Confopy

Evaluates the linguistic and structural quality of scientific texts.

Project description

Confopy
=======

Asserts the linguistic and structural quality of scientific texts.

Confopy is a command-line tool that accepts one or multiple PDF documents and prints textual reports.
Currently it only works for German papers.

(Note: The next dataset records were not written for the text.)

O 12.381 5.494 9.082
Ga 5.939 0.948 9.249
O 9.831 3.915 9.228
O 8.191 10.041 9.235
O 6.874 2.585 9.343
O 9.544 0.952 9.421
O 12.654 2.475 9.403
O 2.352 3.768 9.407
O 2.028 1.092 9.56
Ga 8.701 2.638 9.659
O 4.759 6.129 9.87
O 3.029 9.225 9.927
O 7.243 12.563 9.892
O 0.259 7.719 10.022
Ga 3.153 12.611 10.147
O 12.412 12.76 10.053
O 5.312 10.188 10.332
O 6.741 7.641 10.362
Ga 11.406 11.155 10.437
Ga 6.971 9.463 10.501
Ga 1.25 2.797 10.601
O 4.603 0.797 10.677
Ga 0.34 5.935 10.698
O 2.219 5.965 10.801
O 0.086 10.186 10.862
O 10.505 9.359 10.975
Ga 8.709 0.236 11.066
O 8.652 2.179 11.486
O 0.298 4.208 11.459
Ga 5.373 6.905 11.497
Ga 12.186 8.576 11.493
O 2.716 11.522 11.53
Ga 3.819 9.893 11.597
O 10.346 12.22 11.562
Ga 12.132 0.555 11.771
O 12.143 6.78 12.042
O 0.839 1.655 12.068
Ga 4.242 1.875 12.098
O 2.874 3.163 12.075
O 7.651 9.862 12.191
Ga 1.141 10.824 12.221
Ga 2.856 5.059 12.251
O 4.491 8.327 12.338
O 4.666 5.333 12.411
Ga 9.379 9.186 12.421
O 7.572 12.815 12.573
O 5.833 2.519 12.71
Ga 12.055 3.566 12.717
O 10.424 4.454 12.669
O 11.285 1.875 12.839
Ga 8.909 3.403 12.829
O 7.666 4.794 12.844
O 9.327 7.345 12.79
O 2.16 9.412 12.826

A periodic cell (Ga72HO107, net moment 1 μB), relaxed in r2SCAN:
180
Lattice="12.8654 0 0 0 12.8654 0 0 0 12.8654" pbc="T T T"
O 2.207 9.512 0.009
O 5.013 11.227 0.131
O 12.754 12.045 0.061
Ga 10.762 6.25 0.191
Ga 5.915 4.31 0.345
O 6.462 7.098 0.279
Ga 6.846 11.224 0.407
O 3.353 0.953 0.511
O 12.163 9.271 0.503
O 1.82 6.221 0.649
Ga 7.029 1.367 0.719
Ga 1.805 2.011 0.716
Ga 7.999 6.479 0.938
Ga 2.23 7.989 1.013
O 2.503 3.716 1.148
O 9.79 10.135 1.08
Ga 11.398 11.172 1.056
Ga 5.328 8.139 1.242
Ga 4.323 12.45 1.331
O 8.364 2.398 1.444
O 12.762 4.155 1.454
Ga 11.513 1.458 1.761
O 10.601 12.73 1.822
O 5.856 0.557 1.929
O 0.52 1.487 1.994
O 11.059 6.289 1.976
O 3.726 7.712 2.021
Ga 1.521 5.114 2.137
O 7.62 11.481 2.121
O 5.596 4.179 2.156
O 6.05 9.516 2.168
Ga 12.291 8.893 2.34
O 8.428 5.6 2.504
Ga 8.498 9.898 2.47
O 8.396 8.082 2.591
O 1.176 8.356 2.575
O 10.71 2.838 2.694
O 12.268 10.749 2.714
O 3.775 11.555 2.821
H 3.613 2.136 2.901
Ga 11.635 4.626 2.857
Ga 3.986 3.643 2.956
O 5.92 6.767 3.054
O 3.113 5.283 3.241
Ga 6.863 4.964 3.315
Ga 9.938 6.838 3.407
Ga 6.766 12.742 3.438
Ga 9.005 2.479 3.456
Ga 9.846 12.345 3.497
O 0.369 5.422 3.613
O 8.479 0.668 3.726
Ga 1.183 1.862 3.733
Ga 4.155 6.869 3.669
O 11.2 8.323 3.705
Ga 5.322 9.898 3.8
O 7.438 3.293 3.942
O 9.429 10.61 3.939
Ga 2.025 8.92 4.127
O 10.565 5.193 4.243
Ga 7.342 7.464 4.169
Ga 2.748 11.952 4.227
O 1.222 0.095 4.251
O 3.866 8.875 4.333
Ga 12.744 11.582 4.321
O 11.334 0.079 4.423
O 6.065 11.402 4.571
O 1.552 10.576 4.684
O 5.816 0.949 4.783
O 4.607 3.672 4.82
O 12.731 2.546 4.867
O 7.007 5.767 5.042
O 9.1 7.533 4.963
O 6.481 8.853 4.971
Ga 10.408 9.44 5.029
Ga 6.16 2.663 5.125
O 9.875 2.657 5.304
Ga 0.619 6.18 5.304
O 1.722 7.647 5.401
O 4.129 6.526 5.537
Ga 11.306 1.526 5.58
O 11.86 10.53 5.627
Ga 10.502 4.391 5.871
Ga 3.644 4.799 5.927
O 3.594 12.179 5.859
O 1.747 4.739 5.98
Ga 5.449 12.448 6.035
Ga 0.669 3.32 6.38
O 12.053 6.46 6.397
Ga 7.535 5.03 6.621
O 6.839 3.293 6.667
Ga 3.259 7.762 6.67
O 9.716 9.2 6.706
O 9.317 5.401 6.824
Ga 6.444 8.85 6.776
Ga 9.335 7.302 6.869
O 11.822 3.695 6.999
O 1.491 1.879 7.132
O 8.838 11.951 7.137
Ga 2.556 11.361 7.167
O 11.583 0.736 7.261
O 2.977 9.552 7.273
Ga 12.462 10.494 7.36
O 7.561 7.585 7.487
O 6.003 10.464 7.509
O 6.247 0.13 7.559
O 0.843 11.854 7.603
O 4.151 4.588 7.676
O 4.999 8.069 7.775
O 0.218 8.851 7.853
Ga 10.107 12.793 8.023
O 2.384 6.942 8.143
Ga 12.139 7.121 8.144
Ga 5.762 3.608 8.201
Ga 7.412 11.602 8.231
O 4.632 2.079 8.261
Ga 2.872 2.388 8.283
O 6.775 5.205 8.293
Ga 0.286 0.822 8.502
O 10.364 7.614 8.522
Ga 9.786 9.396 8.581
O 11.006 10.903 8.605
O 3.667 11.704 8.606
Ga 4.406 9.868 8.696
Ga 6.147 6.848 8.778
Ga 11.579 3.861 8.874
Ga 1.689 8.486 9.043
O 2.135 3.858 9.104
O 12.382 5.514 9.133
Ga 5.963 0.941 9.243
Ga 3.131 5.506 9.168
O 8.197 10.031 9.233
O 9.841 3.928 9.265
O 9.582 0.949 9.432
O 12.643 2.455 9.439
O 6.885 2.583 9.383
O 2.056 1.113 9.505
Ga 8.721 2.63 9.674
O 4.76 6.125 9.878
O 3.052 9.247 9.948
O 7.285 12.552 9.884
O 12.44 12.759 10.047
O 0.329 7.735 10.068
Ga 3.166 12.62 10.095
O 5.328 10.23 10.329
O 6.718 7.651 10.383
Ga 11.421 11.176 10.446
Ga 1.333 2.844 10.541
Ga 6.97 9.467 10.513
O 4.676 0.698 10.645
Ga 0.398 5.95 10.736
O 2.265 5.887 10.856
O 0.095 10.201 10.87
O 10.504 9.355 10.961
Ga 8.722 0.217 11.079
O 8.662 2.16 11.502
O 3.045 3.161 11.517
O 0.346 4.21 11.481
Ga 5.314 6.895 11.517
Ga 12.206 8.585 11.5
O 2.714 11.567 11.497
Ga 3.856 9.955 11.64
O 10.354 12.207 11.587
Ga 12.18 0.606 11.742
O 0.887 1.674 12.013
Ga 4.262 1.883 11.973
O 12.119 6.787 12.03
O 7.652 9.871 12.204
Ga 1.155 10.87 12.217
Ga 2.812 4.913 12.375
O 4.481 8.349 12.363
Ga 9.379 9.191 12.425
O 4.622 5.351 12.476
O 7.57 12.8 12.577
O 5.828 2.519 12.682
Ga 12.06 3.595 12.712
O 10.415 4.468 12.661
O 11.296 1.897 12.812
Ga 8.908 3.402 12.834
O 7.652 4.784 12.826
O 9.31 7.349 12.789

A periodic cell (Ga72HO107, net moment 1 μB), relaxed in HSE06:
180
Lattice="12.8654 0 0 0 12.8654 0 0 0 12.8654" pbc="T T T"
O 2.209 9.52 0.017
O 5.021 11.242 0.124
O 12.758 12.048 0.063
Ga 10.725 6.245 0.192
O 6.437 7.107 0.29
Ga 5.909 4.31 0.364
Ga 6.849 11.232 0.398
O 3.353 0.959 0.5
O 12.19 9.272 0.54
O 1.81 6.23 0.644
Ga 7.024 1.367 0.717
Ga 1.804 2.017 0.696
Ga 7.973 6.519 0.97
Ga 2.215 7.998 1.021
O 2.485 3.725 1.132
O 9.816 10.148 1.079
Ga 11.435 11.165 1.082
Ga 5.297 8.165 1.223
Ga 4.322 12.454 1.323
O 8.353 2.401 1.44
O 12.748 4.153 1.433
Ga 11.525 1.468 1.743
O 10.643 12.729 1.845
O 5.865 0.543 1.923
O 0.527 1.5 1.985
O 11.035 6.275 1.976
O 3.717 7.693 2.005
Ga 1.516 5.112 2.118
O 7.615 11.458 2.116
O 5.593 4.175 2.173
O 6.006 9.524 2.162
Ga 12.299 8.888 2.367
O 8.408 5.631 2.526
Ga 8.536 9.907 2.464
O 8.375 8.104 2.586
O 1.18 8.357 2.598
O 10.711 2.824 2.695
O 12.274 10.738 2.748
Ga 11.632 4.623 2.839
O 3.747 11.589 2.806
H 3.597 2.145 2.88
Ga 3.982 3.649 2.971
O 5.913 6.76 3.063
O 3.107 5.282 3.232
Ga 6.856 4.965 3.328
Ga 9.007 2.47 3.45
Ga 9.928 6.812 3.412
Ga 6.772 12.727 3.427
Ga 9.868 12.353 3.503
O 0.372 5.411 3.591
O 8.487 0.658 3.707
Ga 1.175 1.857 3.729
Ga 4.151 6.869 3.659
O 11.176 8.318 3.701
Ga 5.333 9.88 3.808
O 7.452 3.298 3.945
O 9.451 10.62 3.933
Ga 2.033 8.923 4.146
O 1.216 0.092 4.244
O 10.569 5.168 4.234
Ga 7.331 7.46 4.159
Ga 2.748 11.966 4.224
O 3.869 8.861 4.309
Ga 12.757 11.57 4.351
O 11.333 0.042 4.474
O 6.044 11.404 4.564
O 1.571 10.581 4.692
O 5.838 0.953 4.771
O 4.598 3.658 4.826
O 12.734 2.528 4.882
O 9.077 7.489 4.946
O 6.482 8.847 4.978
Ga 10.43 9.455 5.02
Ga 6.165 2.667 5.114
O 6.978 5.762 5.052
O 9.884 2.64 5.305
Ga 0.642 6.165 5.275
O 1.715 7.649 5.413
O 4.101 6.524 5.53
Ga 11.312 1.514 5.587
O 11.898 10.483 5.653
Ga 10.5 4.375 5.861
Ga 3.647 4.796 5.932
O 3.592 12.198 5.854
O 1.749 4.724 5.97
Ga 5.443 12.47 6.017
O 12.061 6.454 6.338
Ga 0.669 3.312 6.386
Ga 7.528 5.026 6.617
O 9.655 9.205 6.648
O 6.832 3.294 6.658
Ga 3.256 7.754 6.687
O 9.311 5.388 6.807
Ga 9.307 7.293 6.841
Ga 6.44 8.834 6.78
O 11.832 3.724 7
O 1.492 1.875 7.137
O 3.015 9.554 7.245
Ga 2.572 11.353 7.16
O 8.855 11.937 7.184
O 11.586 0.741 7.272
Ga 12.493 10.459 7.393
O 7.559 7.578 7.49
O 6.021 10.438 7.531
O 6.239 0.108 7.552
O 0.857 11.825 7.602
O 4.157 4.592 7.675
O 5.004 8.052 7.776
O 0.223 8.806 7.918
Ga 10.114 12.814 8.043
Ga 12.121 7.111 8.06
O 4.635 2.079 8.247
Ga 5.761 3.608 8.189
O 2.398 6.935 8.165
Ga 7.406 11.597 8.242
Ga 2.873 2.362 8.291
O 6.771 5.202 8.286
Ga 0.285 0.829 8.509
O 10.368 7.645 8.451
Ga 9.763 9.422 8.501
O 11.021 10.874 8.602
O 3.674 11.7 8.6
Ga 4.422 9.87 8.686
Ga 6.144 6.838 8.785
Ga 11.602 3.902 8.877
O 2.158 3.839 9.104
O 12.397 5.58 9.121
Ga 1.706 8.445 9.102
Ga 5.971 0.95 9.228
Ga 3.139 5.488 9.178
O 8.209 10.027 9.243
O 9.87 3.944 9.292
O 9.566 0.978 9.426
O 12.658 2.479 9.411
O 6.894 2.589 9.362
O 2.053 1.097 9.502
Ga 8.726 2.661 9.676
O 4.762 6.117 9.887
O 3.073 9.265 9.931
O 7.286 12.567 9.878
O 12.409 12.77 10.03
Ga 3.178 12.615 10.085
O 0.434 7.772 10.227
O 5.344 10.222 10.325
O 6.715 7.644 10.385
Ga 1.323 2.859 10.539
Ga 6.98 9.455 10.515
Ga 11.405 11.162 10.451
O 4.673 0.718 10.625
Ga 0.391 5.973 10.761
O 2.261 5.838 10.858
O 0.085 10.231 10.893
O 10.527 9.363 11.008
Ga 8.717 0.241 11.073
O 0.285 4.211 11.436
O 8.647 2.183 11.497
O 3.03 3.151 11.53
Ga 5.316 6.892 11.521
O 2.727 11.564 11.486
Ga 12.222 8.6 11.55
Ga 3.865 9.959 11.623
O 10.349 12.232 11.562
Ga 12.168 0.596 11.735
O 0.87 1.684 12.002
Ga 4.262 1.885 11.966
O 12.067 6.785 12.032
O 7.659 9.876 12.204
Ga 1.169 10.88 12.216
O 4.477 8.355 12.344
Ga 2.822 4.91 12.382
Ga 9.382 9.198 12.435
O 4.626 5.343 12.477
O 7.575 12.808 12.576
O 5.821 2.523 12.691
Ga 12.036 3.6 12.695
O 10.391 4.464 12.674
O 11.296 1.895 12.804
Ga 8.88 3.417 12.837
O 9.288 7.362 12.814
O 7.637 4.802 12.862

A periodic cell (Ga72HO107, charge -1), relaxed in r2SCAN:
180
Lattice="12.8654 0 0 0 12.8654 0 0 0 12.8654" pbc="T T T"
O 2.161 9.547 0.056
O 12.709 12.049 0.059
Ga 10.72 6.275 0.18
O 6.397 7.355 0.337
O 5.15 10.36 0.272
Ga 5.931 4.286 0.383
Ga 6.777 11.219 0.361
O 3.341 1.076 0.535
O 12.098 9.254 0.496
O 1.918 6.211 0.648
Ga 7.08 1.399 0.667
Ga 1.726 1.99 0.673
Ga 2.435 7.955 0.929
O 2.417 3.688 1.039
Ga 7.903 6.63 1.045
Ga 5.299 8.633 1.129
O 9.733 10.112 1.127
Ga 11.356 11.123 1.053
O 8.395 2.436 1.416
O 12.749 4.113 1.424
Ga 11.472 1.419 1.729
O 10.561 12.696 1.804
O 11.117 6.27 1.95
O 5.983 0.684 1.957
O 0.482 1.44 2.006
Ga 1.552 5.067 2.084
O 7.566 11.487 2.06
O 5.689 4.151 2.184
O 3.838 7.957 2.203
Ga 4.185 1.118 2.271
Ga 12.37 8.867 2.324
O 8.505 5.533 2.447
O 1.257 8.323 2.499
O 6.299 9.345 2.545
Ga 8.343 9.836 2.476
O 8.483 7.983 2.605
O 10.724 2.794 2.704
O 12.239 10.725 2.696
Ga 11.661 4.605 2.835
Ga 4.091 3.448 2.943
O 3.705 12.355 2.925
O 3.206 5.151 3.103
O 6.066 6.626 3.101
Ga 6.986 4.902 3.326
Ga 9.023 2.416 3.44
Ga 9.999 6.822 3.373
Ga 6.771 12.695 3.413
Ga 4.28 6.636 3.483
Ga 9.816 12.259 3.475
O 0.426 5.38 3.574
O 8.483 0.616 3.719
O 11.259 8.297 3.691
Ga 1.004 1.775 3.773
H 2.22 2.697 3.898
O 9.35 10.535 3.931
O 7.48 3.232 3.966
Ga 2.163 8.906 4.014
Ga 5.481 9.783 4.104
O 10.612 5.167 4.232
Ga 7.409 7.387 4.232
Ga 12.711 11.524 4.314
Ga 2.679 12.015 4.304
O 11.273 0.022 4.422
O 1.087 0.093 4.45
O 1.546 10.555 4.508
O 6.117 11.41 4.649
O 3.888 9.137 4.664
O 5.793 0.961 4.762
O 4.615 3.62 4.829
O 12.629 2.55 4.893
O 9.193 7.497 4.979
Ga 10.377 9.369 5.01
O 7.134 5.689 5.1
Ga 6.195 2.656 5.154
O 6.632 8.753 5.157
O 9.844 2.616 5.317
Ga 0.667 6.19 5.255
O 1.765 7.662 5.316
O 4.138 6.51 5.386
Ga 11.255 1.461 5.583
O 11.836 10.481 5.619
Ga 10.506 4.337 5.842
O 1.761 4.716 5.941
Ga 3.661 4.8 5.897
O 3.554 12.183 5.94
Ga 5.4 12.5 6.019
Ga 0.649 3.324 6.379
O 12.115 6.458 6.367
Ga 3.316 7.808 6.542
O 6.861 3.266 6.705
Ga 7.589 5 6.717
O 9.7 9.174 6.722
O 9.383 5.354 6.865
Ga 9.389 7.257 6.894
O 11.814 3.699 7.013
Ga 6.535 8.765 6.95
O 1.46 1.854 7.098
Ga 2.567 11.335 7.25
O 8.822 11.935 7.158
O 11.554 0.7 7.269
Ga 12.445 10.468 7.348
O 2.94 9.513 7.364
O 6.216 0.082 7.559
O 4.195 4.621 7.641
O 7.631 7.467 7.596
O 6.006 10.379 7.604
O 0.835 11.819 7.617
O 5.015 7.983 7.791
O 0.219 8.834 7.832
O 2.424 6.925 8.054
Ga 12.184 7.104 8.113
Ga 10.095 12.756 8.061
O 4.611 2.057 8.234
Ga 5.746 3.576 8.211
Ga 7.394 11.556 8.231
Ga 2.845 2.338 8.252
O 6.802 5.135 8.382
Ga 0.27 0.796 8.485
O 10.416 7.587 8.524
Ga 9.801 9.354 8.599
O 11 10.879 8.607
O 3.694 11.667 8.667
Ga 4.413 9.818 8.757
Ga 11.564 3.856 8.878
Ga 6.112 6.757 8.86
O 2.111 3.841 9.014
Ga 1.734 8.459 8.969
Ga 3.119 5.492 9.122
O 12.382 5.505 9.119
Ga 5.938 0.9 9.24
O 8.19 9.958 9.224
O 9.835 3.897 9.322
O 12.638 2.438 9.412
O 6.862 2.532 9.391
O 9.551 0.93 9.457
O 2.046 1.068 9.472
Ga 8.692 2.611 9.709
O 4.73 6.047 9.931
O 7.26 12.501 9.873
O 3.042 9.203 9.974
O 12.387 12.749 10.025
O 0.374 7.734 10.053
Ga 3.166 12.604 10.132
O 5.32 10.136 10.393
Ga 1.327 2.851 10.5
O 6.648 7.606 10.453
Ga 6.987 9.417 10.545
Ga 11.417 11.142 10.457
O 4.674 0.691 10.657
Ga 0.384 5.948 10.725
O 2.242 5.837 10.817
O 10.539 9.339 10.947
O 0.121 10.224 10.894
Ga 8.686 0.173 11.069
O 3.065 3.172 11.396
O 0.304 4.189 11.441
O 8.613 2.161 11.544
Ga 12.261 8.586 11.497
O 2.762 11.555 11.536
Ga 5.255 6.85 11.608
O 10.313 12.173 11.581
Ga 12.153 0.594 11.718
Ga 3.81 9.849 11.685
O 0.876 1.638 11.95
Ga 4.242 1.893 11.975
O 12.101 6.784 12.012
O 7.747 9.932 12.147
Ga 2.821 4.876 12.332
Ga 1.174 10.922 12.251
O 4.094 8.081 12.412
Ga 9.424 9.198 12.436
O 4.627 5.306 12.534
O 7.442 12.789 12.512
O 10.392 4.492 12.625
O 5.831 2.524 12.662
Ga 12.018 3.6 12.683
O 11.29 1.886 12.791
Ga 8.852 3.5 12.82
O 7.603 4.896 12.812
O 9.269 7.365 12.803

Name origin: Confopy := Conform + Python

Installation
============

Installation using pypi (preferred)
-----------------------------------

sudo pip install -U Confopy

Launch Confopy with

confopy --help
confopy -r document your_paper.pdf

Manual installation
-------------------

Dependencies:

sudo apt-get install python-pdfminer

sudo pip install -U lxml
sudo pip install numpy==1.6.2
sudo pip install pyyaml nltk==3.0.0
sudo pip install pyenchant==1.6.5
sudo pip install pattern==2.6

Launch Confopy with

python confopy/ --help
python confopy/ -r document your_paper.pdf

Usage
=====

$ confopy -h
usage: confopy [-h] [-l LANGUAGE] [-lx] [-ml] [-o OUTFILE] [-r REPORT] [-rl]
[-ul] [-vl] [-x]
[file [file ...]]

Language and structure checker for scientific documents.

positional arguments:
file Document file to analyze (PDF).

optional arguments:
-h, --help show this help message and exit
-l LANGUAGE, --language LANGUAGE
Language to use for PDF extraction and document
analysis. Default: de
-lx, --latex Tell the specified report to format output as LaTeX
(if supported by the report).
-ml, --metriclist Lists all available metrics by language and exits.
-o OUTFILE, --outfile OUTFILE
File to write the output too. Default: terminal
(stdout).
-r REPORT, --report REPORT
Analyses the given document according to the specified
report.
-rl, --reportlist Lists all available reports by language and exits.
-ul, --rulelist Lists all rules and exits.
-vl, --validate Validates a given XML against the XSD for the Confopy
data model.
-x, --xml Converts the PDF file(s) to Confopy XML (structure
orientated).

Getting a corpus
================

Confopy needs a corpus (collection of language data) to run.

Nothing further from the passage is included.